Almost 180 years after an Irish-born, Rome-trained cleric was called east from the Kentucky frontier to quash a dominance-mad laity and, in response, establish an ecclesial structure oriented to the opposite extreme -- one which, with time, would come to manifest destructive excesses all its own -- it's one of history's ironies that a product of the very seminary founded to assert the "new order" of the 1830s returns to the same frontier as the embodiment of an even newer, more fruitful order: a "via media" accomplished by the few, one unthinkable amid the caste warfare of old.
"You are the leaders," Kurtz told Knoxville's new adult faith formators in commissioning them last month, noting that the purpose of the new outreach, and their role in it, wasn't simply to serve as "good organizers," but for all sides to work together "for us to go back and reclaim our faith."

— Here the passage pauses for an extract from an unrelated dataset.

Calculated properties

Calculations on tetragonal barium copper indium sulfide BaCu$_{2}$InS$_{4}$ [I$\bar{4}$2m] with r²SCAN yield a DOS within ~0.2 eV of E$_{F}$ of 0.416 states/eV per atom. With rSCAN, we obtain for hexagonal SnAl$_{4}$C$_{2}$Se [P$\bar{6}$m2] (with the lattice vectors of Sc$_{4}$SnC$_{2}$Se) a DOS within ~0.2 eV of E$_{F}$ of 0.195 states/eV per atom. With r²SCAN, we obtain for monoclinic Ni-Sn compound Ni$_{3}$Sn$_{4}$ [C2/m] (uniaxially strained by -3.6% along [100], zero transverse strain) (remark: doubtful: the average over energy may be far from the value at the Fermi level itself, and can even change the other way) a DOS within ~0.2 eV of E$_{F}$ of 0.375 states/eV per atom. With GFN1-xTB (tight binding), we obtain for Nb2Se [P4/nmm] (+2% biaxial strain in the (001) plane, other dimensions held) (remark: doubtful: it relaxed to a cell whose proportions differ from the given one's by over 8%) a DOS within ~0.2 eV of E$_{F}$ of 1.437 states/eV per atom, a strain energy E$_{s}$ of 8.014 meV per atom and a mean biaxial stress (tension positive) of 3.211 GPa. With GGA-PBEsol, we obtain for V5RhIn2 [P-4m2] (+3% shear strain between [100] and [001]) a DOS within ~0.2 eV of E$_{F}$ of 0.761 states/eV per atom, a strain energy E$_{s}$ of 1.535 meV per atom and a tangential stress of 1.234 GPa. Calculations on cubic V$_{6}$GeSi [Pm$\bar{3}$] (under 6 GPa pressure) with AM05 yield a DOS within ~0.2 eV of E$_{F}$ of 1.442 states/eV per atom. Calculations on NbMo2CrN4 [P3m1] with LDA yield a DOS within ~0.2 eV of E$_{F}$ of 0.545 states/eV per atom. With r²SCAN, we obtain for tetragonal V-Nb-Co compound V$_{3}$NbCo$_{2}$ [P4/mmm] a DOS within ~0.2 eV of E$_{F}$ of 0.867 states/eV per atom, a near-E$_{F}$ spin polarization of 28.39 % and a maximum site-projected spin moment of 1.548 μB. Calculations on monoclinic Hf$_{3}$Se$_{4}$Te$_{2}$ [C2/m] (under 0.5 GPa pressure) with rev-vdW-DF2 yield a DOS within ~0.2 eV of E$_{F}$ of 0.157 states/eV per atom. With HSE, we obtain for ErZrBi [P4/nmm] (at 1.5 GPa) (remark: doubtful) a DOS within ~0.2 eV of E$_{F}$ of 1.206 states/eV per atom. Calculations on tetragonal Mg-Cr-Rh compound MgCrRh$_{2}$ [P4/mmm] with r²SCAN yield a DOS within ~0.2 eV of E$_{F}$ of 0.720 states/eV per atom, an average Fermi velocity of 2.775 10⁵ m/s, a near-E$_{F}$ spin polarization of 56.56 %, a Hill-averaged shear modulus G$_{H}$ of 73.73 GPa, a Hill Young's modulus E$_{H}$ of 190.5 GPa and a C11 of 222.2 GPa. With r2SCAN+rVV10, we obtain for orthorhombic Zn$_{4}$CoPtScLa [Amm2] a DOS within ~0.2 eV of E$_{F}$ of 0.551 states/eV per atom. With HISS+SOC, we obtain for orthorhombic Sc-Zr-Au-Al compound ScZr$_{2}$Au$_{3}$Al$_{3}$ [Amm2] (with the lattice vectors of ScZr$_{2}$Cu$_{3}$Al$_{3}$) a DOS within ~0.2 eV of E$_{F}$ of 0.243 states/eV per atom. Calculations on orthorhombic Ag-Cu-Al compound AgCu$_{2}$Al$_{4}$ [Cmmm] (with the lattice vectors of RhCu$_{2}$Al$_{4}$) with HSE yield a DOS within ~0.2 eV of E$_{F}$ of 0.209 states/eV per atom. Calculations on Zr3W2 [I4/mmm] with r²SCAN yield a DOS within ~0.2 eV of E$_{F}$ of 1.398 states/eV per atom. With r2SCAN+rVV10, we obtain for Mo2Se [P-3m1] (on the lattice of Bi2Se) a DOS within ~0.2 eV of E$_{F}$ of 1.155 states/eV per atom. With GGA-PBEsol, we obtain for ZrZnPbAl [Pmmm] a DOS within ~0.2 eV of E$_{F}$ of 0.456 states/eV per atom. Calculations on cubic barium magnesium lead oxide Ba$_{6}$MgPbO$_{2}$ [Fm$\bar{3}$m] ((001)-plane biaxial strain: -1%) with MS0 yield a DOS within ~0.2 eV of E$_{F}$ of 0.879 states/eV per atom. Calculations on tetragonal scandium zirconium titanium silicide ScZr$_{4}$TiSi$_{4}$ [P4/m] with HISS+SOC yield a DOS within ~0.2 eV of E$_{F}$ of 0.555 states/eV per atom. Calculations on tetragonal Rh-Sn compound RhSn$_{2}$ [I4/mcm] ((110)-plane biaxial strain: +1%) with GGA-PBEsol yield a DOS within ~0.2 eV of E$_{F}$ of 0.407 states/eV per atom, a strain energy E$_{s}$ of 2.292 meV per atom and a mean biaxial stress (tension positive) of 2.165 GPa. Calculations on BaAg2Pd [Cmcm] (+1.6% biaxial strain in the (100) plane, other dimensions held) with SG4 yield a DOS within ~0.2 eV of E$_{F}$ of 0.381 states/eV per atom, a strain energy E$_{s}$ of 2.424 meV per atom and a mean biaxial stress (tension positive) of 1.188 GPa. With r²SCAN, we obtain for tetragonal hafnium niobium nitride HfNb$_{2}$N [P4/nmm] (remark: doubtful: the average over energy may be far from the value at the Fermi level itself, and can even change the other way) a DOS within ~0.2 eV of E$_{F}$ of 0.768 states/eV per atom. Calculations on cubic Pt-Pb compound Pt$_{7}$Pb [Fm$\bar{3}$m] ((110)-plane biaxial strain: -2%) with r²SCAN (remark: doubtful: the average over energy may be far from the value at the Fermi level itself, and can even change the other way) yield a DOS within ~0.2 eV of E$_{F}$ of 1.016 states/eV per atom. Calculations on hexagonal tin ditelluride [P6$_{3}$mc] (uniaxially strained by +3% along [0001], zero transverse strain) with r2SCAN+rVV10 yield a DOS within ~0.2 eV of E$_{F}$ of 0.367 states/eV per atom. With r²SCAN, we obtain for Ir2SnPb7 [Cm] (+0.5% biaxial strain in the (001) plane) a DOS within ~0.2 eV of E$_{F}$ of 0.407 states/eV per atom, a strain energy E$_{s}$ of 0.599 meV per atom and a mean biaxial stress (tension positive) of 0.664 GPa. Calculations on tetragonal hafnium iron germanide Hf$_{5}$Fe$_{4}$Ge [P4/mmm] with HISS yield a DOS within ~0.2 eV of E$_{F}$ of 0.281 states/eV per atom. Calculations on Ag8Tl [I4/mmm] with r2SCAN+rVV10 (remark: doubtful: the k-mesh, or the interpolation on it, may be too coarse) yield a DOS within ~0.2 eV of E$_{F}$ of 0.257 states/eV per atom. Calculations on tetragonal Y-Ti-Zr-Ir compound YTiZrIr$_{2}$ [I$\bar{4}$m2] with r²SCAN yield a DOS within ~0.2 eV of E$_{F}$ of 0.812 states/eV per atom. Calculations on orthorhombic calcium gold silicide CaAu$_{5}$Si$_{2}$ [Immm] (uniaxial strain ε = +0.5% along [010]) with rMS-RPBEl yield a DOS within ~0.2 eV of E$_{F}$ of 0.309 states/eV per atom. With HSE, we obtain for orthorhombic nickel selenide Ni$_{2}$Se [Cmcm] (uniaxial strain ε = -1% along [001]) a DOS within ~0.2 eV of E$_{F}$ of 0.529 states/eV per atom. With GGA-PBEsol, we obtain for cubic tungsten(III) chloride [Pm$\bar{3}$m] (remark: doubtful: a missing or small moment may come from starting with too little spin, or none) a DOS within ~0.2 eV of E$_{F}$ of 0.973 states/eV per atom and an average Fermi velocity of 4.569 10⁵ m/s. With LDA, we obtain for AsSb5 [Cm] a DOS within ~0.2 eV of E$_{F}$ of 0.096 states/eV per atom.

It's not a given everywhere, but a new archbishop's record reflects the awareness that the work of reclaiming faith isn't a question of shirking the new for the sake of the old, or vice versa, but embracing the best of both. That the way forward doesn't lie in clericalizing the laity nor laicizing the clergy, but integrating and affirming the two. That a sound future becomes impossible when its fidelity to the past is distorted into false dichotomies. That it's not an issue of Purple Rain vs. pastoral councils, learning Spanish vs. luring seminarians, liturgical norms vs. listening, charity vs. the catechism, reclaiming vs. relevance -- that for all of these, and every other thread that falls between the twin imperatives of revelation and renewal, tradition and its future, the answer isn't one of "either/or," but "both/and."
In its report tapping the diocese as the nation's healthiest, Crisis magazine observed that, working from the base of a "joyful" witness, not only do successful bishops "evince an enthusiasm for the faith and the church," they "assume personal responsibility for the outcomes that are their priorities," and -- so say their priests -- they inspire candor and confidence with "the willingness... to be open to reassessing the success or failure" of the direction they set.
As the dawn of American Catholicism's post-institutional era pushes its opportunities and challenges into the spotlight, the findings aren't just the modern template for a healthy fold: these days -- or, at least, on this day -- they're how metropolitans are made.